I played around with this API some time ago. It’s simple and high-performance, but one feature I wish existed is damping. Scroll-driven animations are tied directly to the scroll timeline, so there’s no concept of the parallax object “catching up” to the scroll progress over, say, one second. From what I remember, `animation-timing-function` feels weird when you scroll, so it’s not the right solution. GSAP offers this, but it’s JS-only.

by sillyboi 5 hours ago

It would be awesome to put an interactive example right in the article.

by thecaio an hour ago

there is a special place in hell for pages like these that don't show examples

by rohitsriram 5 hours ago

Love the one-variable design where scale and translate stay in sync automatically, just wish Firefox would get off the flag already.

by dandep 4 hours ago

Thanks!

by duskdozer 5 hours ago

In a world where it's increasingly overlooked, I'm glad the author mentions disabling it respecting user settings.

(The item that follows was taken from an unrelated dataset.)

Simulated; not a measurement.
{"reaction": "BCl3 + SiH2Cl2 → BCl2SiHCl2 + HCl", "what": "Silylation in the gas: the SiHCl2 of SiH2Cl2 takes the place of Cl on B, and that leaves with its H.", "about": "One reaction of two uncharged molecules in the gas. The first is a precursor for atomic layer or chemical vapour deposition, a fragment of one or the product of its earlier exchanges, and the other a co-reactant, etchant, by-product or radical that it may meet. Such reactions run where doses overlap, and are only analogues of those on a surface. The reaction was listed by rule, so the same pair may react faster in another way, and its molecules may never have been made. Each is taken as a monomer, though some, such as BH3 and many of Al's, dimerise. Formulas show which atoms are joined, and no multiple bonds.", "method": {"program": "PySCF 2.15.1, in Gaussian basis sets with density fitting. Elements beyond Kr have scalar-relativistic core potentials, and lighter ones no relativity.", "search": "The learned potential OrbMol-v2 searched each molecule's shapes, conformers and spins. It sought the path from random guesses with the bonds half made, and by drawing the free molecules together, and followed each saddle down on both sides. Isomers of one complex are taken to interconvert freely.", "structures": "The lowest few forms of each molecule and the lowest path's saddles were relaxed in ωB97X-D3(BJ), in def2-TZVP with def2-SVP on C and H. So were that path's intermediates, and the reactants' complex and the deepest one where the potential binds them by over 34 kJ/mol, in one whole spin. That functional also gave the harmonic vibrations (by finite differences), the dipoles, the Hirshfeld charges and the Mayer bond orders.", "energies": "Single points on those structures in def2-TZVPD, with no counterpoise correction. ωB97M-V is the main method, and each molecule has the spin that is lowest in it. Open shells are unrestricted, and so is a singlet saddle or d complex where ωB97X-D3(BJ) finds that lower. Those states were tested for stability only in that functional, from which the others start. r²SCAN has no exact exchange, and usually puts barriers too low. Spin–orbit coupling is left out, but for the levels of free O, OH and halogen atoms, which are from separate first-order PBE0 runs in our DFT code.", "CCSD(T)": "On restricted Hartree–Fock orbitals with a frozen core, in def2-TZVPP, plus MP2's change on going to def2-QZVPP. It isn't extrapolated to a complete basis. Transition metals' outer s and p shells, and the d shells of Ga to Br and In to I, are correlated in these valence bases with no counterpoise correction, which overbinds their saddles and complexes (by 9 to 26 kJ/mol, or 16 to 39%, in three tests in MP2).", "thermal_terms": "Ideal gases at 1 bar, of rigid rotors with unscaled harmonic vibrations, each in one conformer. The entropy of modes under about 100 cm⁻¹ is damped by Grimme's formula. All the methods share these terms.", "rates": "Transition-state theory from the free reactants over each saddle, with Eckart's tunnelling. That is in series with their meeting, as hard spheres 5 Å across, and with the products' parting, by detailed balance with such a meeting (or for a single product, with its falling apart at kT/h). They're forward rates, in the limit of high pressure, with any complex in a steady state. An error of 10 kJ/mol changes one eightfold at 300 °C. The shared entropies' error can be tenfold too, and isn't in the spread."}, "known_errors": ["Against measurements on small molecules, ωB97M-V missed three of our five marks. Its reaction enthalpies are off by 7 kJ/mol on average (8%) in 27 cases with no transition metal, which passed, and by 20 (24%) in 14 with one, which missed. Its 16 rates of abstraction are off threefold on average, which passed. Its 12 other rates are off twentyfold, and their changes between like cases by 106%, which missed. The worst are its only two of transition metals: Ti(NMe2)4 with NH3 is ten million times too slow, for no known reason, and Fe(CO)4 with H2, which changes spin, 20,000 times too fast. Its 20 activation energies are off by 7 kJ/mol (42%), which missed. In that order CCSD(T), which lacks that Ti case, is off by 6%, 16%, elevenfold, eightfold and 21%. Four more cases have no calculated rate. Nearly all the rates are of silanes and germanes, and none is of Mo, W, Ru, Rh or Ir, nor of an exchange between centres, a silylation, an addition to an oxo or a transfer of O.", "In 47 random cases with a rate, most of them small, a separate search from other random starts gave one over ten times higher in 1 (2%), by 300,000 times, and over ten times lower in 2."], "molecules": {"BCl3": {"spin": "singlet", "reacting_bonds": ["B–Cl 1.74 Å, order 1.33"], "charges_e": ["B +0.16"], "dipole_D": 0.0, "symmetry_number": 6}, "SiH2Cl2": {"spin": "singlet", "reacting_bonds": ["H–Si 1.47 Å, order 0.94"], "dipole_D": 1.23, "symmetry_number": 2}, "BCl2SiHCl2": {"spin": "singlet", "reacting_bonds": ["B–Si 2.01 Å, order 0.89"], "charges_e": ["B +0.06"], "dipole_D": 1.08, "symmetry_number": 1}, "HCl": {"spin": "singlet", "reacting_bonds": ["H–Cl 1.28 Å, order 0.99"], "dipole_D": 1.26, "symmetry_number": 1}}, "reaction_enthalpy_at_298_K_kJ_mol": {"ωB97M-V": 92.7, "PW6B95-D3(BJ)": 90.5, "PBE0-D3(BJ)": 84.9, "r²SCAN-D4": 91.6, "CCSD(T)": 88.0, "range": "7.8 kJ/mol, 9% of their mean size", "signs": "agree"}, "of_which_zero_point_kJ_mol": -5.5, "reaction_entropy_at_298_K_J_mol_K": 6.4, "ωB97M-V_reaction_free_energy_at_1_bar_kJ_mol": {"100 °C": 91.0, "200 °C": 91.2, "300 °C": 91.3, "400 °C": 91.5}, "paths": [{"whole_spin": "singlet", "tries": 216, "path": "The lowest found. A lower one may exist.", "stages": [{"saddle_between": "the reactants' complex and the products' complex, by descents in DFT", "imaginary_mode_cm-1": "918i", "enthalpy_over_the_free_reactants_at_298_K_kJ_mol": {"ωB97M-V": 187.7, "PW6B95-D3(BJ)": 178.3, "PBE0-D3(BJ)": 158.8, "r²SCAN-D4": 162.2, "CCSD(T)": 189.9, "range": "31.1 kJ/mol, 18% of their mean size", "signs": "agree"}, "of_which_zero_point_kJ_mol": -5.1, "entropy_at_298_K_J_mol_K": -156.7, "parting": ["B–Cl 2.12 Å, order 0.65", "H–Si 1.96 Å, order 0.20"], "forming": ["B–Si 2.11 Å, order 0.68", "H–Cl 1.48 Å, order 0.51"], "other_bonds_between_the_two": ["B–H 1.45 Å, order 0.21"], "charge_on_the_first_reactants_atoms_e": -0.12, "structure_Å": "Cl 0.00 0.00 0.00; B 0.88 -0.39 -1.48; Cl 0.14 -1.42 -2.72; Cl 1.44 1.43 -2.41; Cl 3.87 -1.85 -2.44; Si 2.66 -1.37 -0.88; H 2.09 -2.59 -0.27; H 2.13 0.29 -1.77; Cl 3.71 -0.32 0.50"}]}], "rates": {"°C": [100, 200, 300, 400], "log10_rate_constant_cm3_per_molecule_and_s": {"ωB97M-V": [-40.7, -35.1, -31.5, -28.8], "PW6B95-D3(BJ)": [-39.4, -34.1, -30.6, -28.1], "PBE0-D3(BJ)": [-36.7, -31.9, -28.8, -26.6], "r²SCAN-D4": [-37.1, -32.3, -29.1, -26.9], "CCSD(T)": [-41.0, -35.4, -31.7, -29.0], "range": [4.3, 3.5, 2.9, 2.4]}, "ωB97M-V_log10_chance_per_collision": [-31.2, -25.7, -22.0, -19.4], "ωB97M-V_limited_at_300_°C_by": "a saddle", "ωB97M-V_tunnelling_factor_at_the_highest_saddle": [1.8, 1.4, 1.3, 1.2]}, "run_times": ["search over shapes, conformers and spins, with the learned potential OrbMol-v2, 4 runs (2 to 7 atoms): 10 to 18 s each on 4 vCPUs (AMD EPYC, Intel Xeon).", "ωB97X-D3(BJ) relaxations and vibrations, and single points in four functionals, in PySCF, 3 runs (2 to 5 atoms): 8 to 66 s each on 4 vCPUs (AMD EPYC).", "ωB97X-D3(BJ) relaxations and vibrations, and single points in four functionals, in PySCF (7 atoms): 213 s on 8 vCPUs (AMD EPYC).", "search for a reaction's path, with the learned potential OrbMol-v2, 2 runs (9 atoms): 196 to 318 s each on 16 vCPUs (AMD EPYC).", "ωB97X-D3(BJ) saddle search and vibrations, and single points in four functionals, in PySCF (9 atoms): 1,543 s on 8 vCPUs (AMD EPYC).", "CCSD(T) in a triple-zeta basis, and MP2 in that and a quadruple-zeta one, in PySCF (9 atoms): 659 s on 16 vCPUs (AMD EPYC).", "CCSD(T) in a triple-zeta basis, and MP2 in that and a quadruple-zeta one, in PySCF, 3 runs (2 to 5 atoms): 4 to 63 s each on 4 vCPUs (AMD EPYC).", "CCSD(T) in a triple-zeta basis, and MP2 in that and a quadruple-zeta one, in PySCF (7 atoms): 635 s on 8 vCPUs (Intel Xeon)."]}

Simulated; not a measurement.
{"material": "amorphous SiO₂/largely crystalline HfO₂ with an oxide layer of 50% Ce and 50% Nb", "family": "dipole layers between amorphous silica and largely crystalline hafnia", "design": {"dopant": "Nb", "codopant": "Ce", "share": 50}, "added_cations_1e14_per_cm2": {"Ce": 3.63, "Nb": 3.63}, "method": "Learned potentials made this structure. NEP89 quenched the two films, and PET-MAD relaxed them, and then, with every mass set to 25 u, melted the middle of the stack at 5000 K, held it at 3200 K for 4.5 ps, cooled it to 1400 K in 9 ps and then to 100 K, and relaxed it. r²SCAN at 500 eV (PAW, Γ point, dipole correction) then relaxed it for up to 12 steps, towards 0.12 eV/Å. Atoms tagged 0 stayed where the potentials put them, and those tagged 2 moved as one body. The undoped stacks' and crystalline oxides' values were calculated beforehand in the DFT code, with the same PAW files. A threshold shift is the vacuum step of a blank, which is the same stack with a layer of HfO₂, less this stack's.", "check_against_measurements": "This method missed its check: for six elements, differences between mean shifts were 0.32 V off, where 0.25 was allowed and predicting no change gives 0.44. That supports a large change's direction, and not its size. The other quantities are unchecked. No measured shift was compared for Ce. No measured shift was compared for Nb.", "limits": "There is no silicon channel, gate metal or fixed charge, and the layer was put at the interface by hand. The potentials have no explicit long-range electrostatics. PET-MAD's energies favour large dipoles more than r²SCAN's do, so it probably exaggerates differences between layers. The slab's free faces can set its gap. The melt's height is fixed by an assumed volume for each oxide, which the added thickness mostly repeats.", "note": "This is one small glass. Its step scatters from glass to glass by 0.6 to 1.2 V, depending on the layer, so only the mean of many is a prediction. A state's shares are as the DFT code divides it among the atoms, and another division would give other shares.", "zero_of_the_shifts": "The blank only adds HfO₂ to HfO₂, which should shift nothing, yet its vacuum step lies 0.26 ± 0.05 V from that of the stack with no layer, for an unknown cause. So the zero of these shifts is unsure by about that much, and those from the blank were mostly more negative than the measured ones.", "threshold_shift_of_all_cells_V": {"mean": -0.477, "standard_error": 0.052, "cells": 123, "mean_from_the_stack_with_no_layer": -0.204}, "r2SCAN": {"vacuum_step_hafnia_less_silica_eV": -0.363, "slab_gap_eV": 0.795, "highest_filled_state_shares": {"Si": 0.0, "O": 0.95, "Hf": 0.05, "Nb": 0.0, "Ce": 0.0}, "lowest_empty_state_shares": {"Si": 0.0, "O": 0.03, "Hf": 0.0, "Nb": 0.0, "Ce": 0.96}, "threshold_shift_V": -1.415, "largest_force_left_eV_per_angstrom": 0.429, "dopants": {"Ce": {"effective_coordination_number": 5.16, "oxygen_bond_angstrom": 2.251, "share_of_its_oxygens_on_Si": 0.32, "share_of_its_oxygens_on_Hf": 0.5}, "Nb": {"effective_coordination_number": 4.96, "oxygen_bond_angstrom": 1.945, "share_of_its_oxygens_on_Si": 0.24, "share_of_its_oxygens_on_Hf": 0.57}}, "Si_O_Si_bridges": 43, "oxygens_on_one_Si": 10, "O_O_bonds": 0}, "structure_from_the_learned_potentials": {"cell_angstrom": [10.5, 10.5, 30.0], "elements": "Si O O Si O O O O O O O O O O Si O O O O Si O Si O Si O O O Si O O Si O Si Si O O O O O Si O O Si Si Si Si Si O O O O O O Si Si O O O Si Si Si Si O O O O O O Si Si O O O O O Hf O O Hf Hf O O O Hf Hf O Hf O Hf O O Hf O O O O O O O O O O Hf Hf O Hf O Hf Hf Hf O O Hf O O O O O O O O Hf O O O O O O Hf O O Hf O Hf Hf O Hf O Hf Hf Hf O O O O O Nb Ce Nb O O Ce Nb O Ce O Ce O O O O O O O O O O Nb O O", "tags": "01100000110010110111111101010010011001101110101111100110110000110000011012222112121222122211122222122121112111112111221112112121122211112221212211111111111111111111111111", "positions_angstrom": [[5.218, 5.362, 8.126], [9.763, 7.648, 11.635], [8.325, 3.543, 9.382], [4.324, 3.213, 6.238], [1.137, 1.319, 6.053], [6.629, 0.207, 6.256], [0.399, 10.289, 8.208], [4.559, 6.758, 7.568], [0.299, 4.452, 9.696], [3.208, 1.725, 12.746], [2.836, 3.386, 5.596], [2.194, 7.564, 6.783], [1.024, 8.26, 9.949], [7.838, 1.337, 8.373], [1.004, 2.989, 9.41], [8.384, 5.918, 9.978], [4.456, 1.588, 6.366], [9.169, 9.515, 9.935], [3.365, 6.547, 13.732], [0.348, 9.538, 13.52], [5.669, 5.51, 9.701], [4.377, 9.841, 9.525], [3.628, 0.418, 10.464], [6.011, 3.324, 12.375], [0.028, 6.51, 5.635], [9.858, 10.384, 12.51], [10.154, 7.907, 7.788], [0.875, 7.8, 11.491], [5.563, 3.87, 5.362], [4.366, 4.037, 7.66], [1.956, 2.764, 12.445], [4.326, 9.26, 6.415], [7.028, 4.199, 6.063], [9.293, 4.826, 9.196], [5.629, 7.59, 15.941], [3.38, 8.829, 8.78], [7.637, 2.713, 6.272], [5.38, 8.958, 10.463], [5.183, 2.518, 11.225], [1.472, 2.885, 6.332], [1.453, 6.398, 11.973], [7.538, 9.347, 11.991], [5.898, 9.305, 11.948], [0.607, 7.782, 6.465], [2.052, 5.712, 13.324], [0.201, 0.11, 6.586], [8.764, 10.24, 11.346], [6.879, 6.624, 11.927], [0.969, 2.333, 13.635], [6.441, 2.458, 13.689], [5.354, 8.482, 13.203], [1.792, 2.91, 7.924], [9.182, 0.542, 6.275], [6.971, 5.526, 10.705], [8.68, 1.987, 9.548], [9.522, 5.233, 7.685], [7.115, 4.146, 11.549], [1.774, 2.635, 10.799], [10.381, 8.952, 9.021], [7.81, 1.194, 6.771], [5.103, 0.162, 6.808], [3.623, 8.076, 7.354], [10.276, 1.934, 9.338], [8.267, 1.236, 10.928], [5.194, 0.178, 8.415], [0.514, 9.245, 5.751], [6.644, 5.122, 7.358], [0.252, 3.848, 5.859], [9.777, 5.136, 6.097], [4.306, 1.238, 11.681], [2.402, 4.269, 12.716], [8.309, 4.967, 5.376], [7.452, 4.431, 20.468], [5.379, 8.438, 22.814], [5.38, 5.719, 22.629], [1.882, 6.973, 24.211], [1.882, 5.72, 22.629], [6.118, 2.67, 16.734], [9.097, 5.627, 20.429], [5.377, 1.718, 24.203], [4.571, 1.201, 15.375], [3.627, 0.425, 24.567], [3.577, 9.786, 20.874], [7.128, 9.555, 23.1], [0.13, 4.31, 23.117], [1.876, 3.193, 22.821], [3.641, 8.778, 18.868], [7.126, 2.865, 24.637], [8.876, 1.718, 24.205], [8.879, 3.196, 22.824], [3.025, 7.138, 19.722], [3.819, 3.402, 19.308], [3.941, 9.705, 17.034], [7.128, 8.119, 24.633], [1.872, 0.469, 22.616], [8.883, 5.724, 22.636], [8.876, 0.471, 22.616], [1.881, 8.44, 22.813], [6.868, 10.073, 17.294], [0.127, 2.864, 24.638], [5.377, 0.467, 22.615], [2.204, 4.505, 18.699], [3.629, 4.308, 23.11], [1.791, 0.456, 20.505], [0.296, 6.881, 20.016], [2.121, 5.049, 16.565], [3.631, 8.121, 24.632], [1.945, 5.684, 20.446], [4.947, 0.941, 17.43], [8.908, 0.089, 16.94], [8.525, 2.097, 17.852], [3.501, 4.45, 20.988], [5.38, 6.971, 24.212], [8.413, 7.525, 19.685], [1.73, 9.601, 18.904], [3.446, 1.801, 20.574], [7.126, 0.423, 24.572], [3.632, 5.676, 24.584], [8.077, 10.462, 15.105], [8.86, 10.069, 18.969], [7.568, 7.756, 14.479], [3.63, 9.556, 23.096], [5.779, 2.193, 19.312], [0.189, 4.568, 21.042], [7.13, 5.676, 24.59], [5.61, 7.647, 18.667], [8.88, 8.442, 22.822], [0.246, 9.701, 20.963], [7.215, 3.73, 18.555], [5.38, 3.192, 22.818], [0.137, 5.677, 24.593], [1.876, 1.718, 24.204], [9.37, 4.29, 18.744], [5.205, 0.777, 20.675], [7.131, 9.032, 19.227], [3.336, 1.998, 17.825], [0.131, 9.558, 23.098], [0.124, 0.423, 24.573], [8.882, 6.975, 24.218], [10.346, 8.666, 19.25], [7.129, 4.31, 23.115], [0.714, 1.942, 19.6], [3.627, 2.865, 24.633], [0.134, 8.121, 24.632], [5.041, 4.332, 13.204], [1.055, 10.311, 14.717], [5.204, 3.103, 15.117], [5.384, 6.39, 14.014], [10.36, 2.714, 18.156], [1.458, 8.948, 12.473], [9.067, 5.699, 13.81], [1.91, 1.59, 15.508], [8.527, 7.172, 12.985], [5.385, 0.272, 12.397], [9.715, 6.795, 15.915], [1.215, 5.663, 14.732], [6.24, 9.61, 15.138], [3.697, 6.148, 16.999], [10.03, 8.248, 14.128], [5.668, 4.935, 15.629], [0.63, 6.284, 17.196], [9.716, 8.66, 17.097], [0.2, 1.052, 17.007], [5.271, 4.613, 18.539], [0.84, 3.413, 16.668], [6.835, 9.874, 20.96], [5.2, 10.147, 19.075], [5.584, 6.236, 17.369], [3.31, 3.572, 15.458], [7.394, 5.516, 17.474]]}, "structure_after_r2SCAN": {"cell_angstrom": [10.5, 10.5, 30.0], "elements": "Si O O Si O O O O O O O O O O Si O O O O Si O Si O Si O O O Si O O Si O Si Si O O O O O Si O O Si Si Si Si Si O O O O O O Si Si O O O Si Si Si Si O O O O O O Si Si O O O O O Hf O O Hf Hf O O O Hf Hf O Hf O Hf O O Hf O O O O O O O O O O Hf Hf O Hf O Hf Hf Hf O O Hf O O O O O O O O Hf O O O O O O Hf O O Hf O Hf Hf O Hf O Hf Hf Hf O O O O O Nb Ce Nb O O Ce Nb O Ce O Ce O O O O O O O O O O Nb O O", "tags": "01100000110010110111111101010010011001101110101111100110110000110000011012222112121222122211122222122121112111112111221112112121122211112221212211111111111111111111111111", "positions_angstrom": [[5.218, 5.362, 8.126], [9.653, 7.577, 11.717], [8.278, 3.572, 9.42], [4.324, 3.213, 6.238], [1.137, 1.319, 6.053], [6.629, 0.207, 6.256], [0.399, 10.289, 8.208], [4.559, 6.758, 7.568], [0.266, 4.438, 9.701], [3.193, 1.688, 12.692], [2.836, 3.386, 5.596], [2.194, 7.564, 6.783], [0.976, 8.331, 10.025], [7.838, 1.337, 8.373], [0.973, 2.982, 9.391], [8.358, 5.957, 9.962], [4.456, 1.588, 6.366], [9.142, 9.5, 9.919], [3.21, 6.662, 13.378], [0.218, 9.526, 13.586], [5.656, 5.556, 9.698], [4.364, 9.858, 9.507], [3.623, 0.456, 10.422], [5.858, 3.508, 12.369], [0.028, 6.51, 5.635], [9.898, 10.405, 12.453], [10.154, 7.907, 7.788], [0.755, 7.744, 11.514], [5.563, 3.87, 5.362], [4.366, 4.037, 7.66], [1.917, 2.698, 12.417], [4.326, 9.26, 6.415], [7.028, 4.199, 6.063], [9.264, 4.839, 9.204], [5.122, 8.004, 15.83], [3.38, 8.829, 8.78], [7.637, 2.713, 6.272], [5.422, 9.002, 10.399], [5.033, 2.748, 11.172], [1.472, 2.885, 6.332], [1.35, 6.281, 11.682], [7.545, 9.408, 11.998], [5.918, 9.464, 11.849], [0.607, 7.782, 6.465], [1.986, 5.666, 13.046], [0.201, 0.11, 6.586], [8.782, 10.272, 11.314], [6.807, 6.773, 11.903], [0.934, 2.334, 13.628], [6.138, 2.624, 13.702], [5.168, 8.77, 13.075], [1.792, 2.91, 7.924], [9.182, 0.542, 6.275], [6.945, 5.63, 10.722], [8.66, 2.02, 9.533], [9.522, 5.233, 7.685], [7.056, 4.272, 11.613], [1.692, 2.535, 10.774], [10.381, 8.952, 9.021], [7.81, 1.194, 6.771], [5.103, 0.162, 6.808], [3.623, 8.076, 7.354], [10.234, 1.956, 9.235], [8.286, 1.267, 10.92], [5.194, 0.178, 8.415], [0.514, 9.245, 5.751], [6.644, 5.122, 7.358], [0.252, 3.848, 5.859], [9.777, 5.136, 6.097], [4.298, 1.368, 11.577], [2.417, 4.211, 12.54], [8.309, 4.967, 5.376], [6.814, 4.82, 20.359], [4.649, 8.874, 22.781], [4.65, 6.155, 22.597], [1.153, 7.409, 24.178], [1.152, 6.156, 22.597], [5.634, 3.083, 16.764], [8.39, 6.059, 20.417], [4.647, 2.154, 24.17], [4.403, 1.382, 15.354], [2.898, 0.861, 24.535], [2.856, 10.224, 20.809], [6.398, 9.992, 23.067], [-0.6, 4.747, 23.084], [1.147, 3.629, 22.788], [2.873, 9.279, 18.85], [6.396, 3.301, 24.604], [8.146, 2.154, 24.173], [8.149, 3.632, 22.792], [2.24, 7.575, 19.551], [3.171, 3.868, 19.222], [3.011, 10.387, 17.073], [6.398, 8.556, 24.6], [1.143, 0.906, 22.583], [8.153, 6.16, 22.603], [8.146, 0.907, 22.584], [1.151, 8.876, 22.78], [6.218, 10.479, 17.187], [-0.603, 3.301, 24.606], [4.648, 0.903, 22.583], [1.493, 4.87, 18.631], [2.899, 4.744, 23.077], [1.08, 0.918, 20.499], [-0.438, 7.24, 19.812], [1.504, 5.325, 16.28], [2.901, 8.558, 24.599], [1.23, 6.07, 20.35], [4.448, 1.366, 17.427], [8.315, 0.524, 16.992], [7.983, 2.512, 17.794], [2.806, 4.895, 20.912], [4.65, 7.408, 24.179], [7.676, 7.957, 19.731], [0.967, 10.072, 18.914], [2.758, 2.224, 20.424], [6.396, 0.859, 24.54], [2.902, 6.112, 24.552], [7.682, 10.777, 15.09], [8.123, 10.502, 18.983], [7.23, 7.984, 14.516], [2.9, 9.992, 23.063], [5.172, 2.608, 19.285], [-0.52, 5.008, 20.995], [6.4, 6.113, 24.557], [4.85, 8.086, 18.554], [8.15, 8.879, 22.789], [-0.479, 10.153, 20.962], [6.606, 4.143, 18.463], [4.65, 3.628, 22.785], [-0.593, 6.113, 24.56], [1.146, 2.154, 24.171], [8.76, 4.749, 18.585], [4.52, 1.209, 20.637], [6.415, 9.436, 19.211], [2.833, 2.532, 17.654], [-0.599, 9.994, 23.065], [-0.606, 0.859, 24.54], [8.152, 7.411, 24.185], [9.633, 9.106, 19.312], [6.399, 4.746, 23.082], [0.055, 2.392, 19.526], [2.897, 3.302, 24.6], [-0.596, 8.557, 24.599], [4.926, 4.593, 13.139], [0.91, 10.345, 14.76], [4.843, 3.459, 15.052], [5.164, 6.686, 13.89], [9.804, 3.195, 18.056], [1.322, 8.744, 12.656], [8.68, 5.885, 14.117], [1.555, 1.634, 15.686], [8.392, 7.324, 13.118], [5.53, 0.497, 12.181], [8.694, 7.12, 16.222], [1.089, 5.645, 14.379], [5.796, 10.076, 14.984], [3.098, 6.428, 16.773], [9.682, 8.425, 14.225], [5.254, 5.294, 15.575], [0.018, 6.538, 16.814], [9.022, 9.024, 17.199], [-0.373, 1.378, 16.97], [4.679, 5.052, 18.453], [0.355, 3.664, 16.523], [6.105, 10.273, 20.93], [4.542, 10.555, 19.024], [4.89, 6.681, 17.276], [3.011, 3.73, 15.303], [6.806, 6.064, 17.443]]}, "run_times": ["melt and quench of 2 cells with the learned potential PET-MAD, 64 runs (170 atoms): 2,594 to 6,460 s each on 4 vCPUs (AMD EPYC, Intel Xeon).", "r²SCAN relaxation, 128 runs (170 atoms): 470 to 13,228 s each on 16 vCPUs (AMD EPYC, Intel Xeon).", "HSE06 single point, 4 runs (170 atoms): 803 to 1,091 s each on 16 vCPUs (AMD EPYC)."]}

I do think it should be reversed and only enabled with the `@media (prefers-reduced-motion: no-preference)`, but that is the opinion of someone who gets negative value from animations and is bemused by how much dev and compute time is spent on them.

by tantalor 2 hours ago

Hey, where's the demo?

by albert_e 3 hours ago

could this be combined with a sprite like image that shows a slightly different angle of the image with each step

by i_am_a_peasant 4 hours ago

Idk about anyone here but I find the effect disorienting.

by amon_spek 4 hours ago

Yes. I'm a little more sensitive than average, but not enough to turn off animations, and this is uncomfortable.

by Theodores 2 hours ago

Great. I tried the Google examples a while ago and got nowhere with it, time for another go, within the netherworld of SVG, to map to several different layers.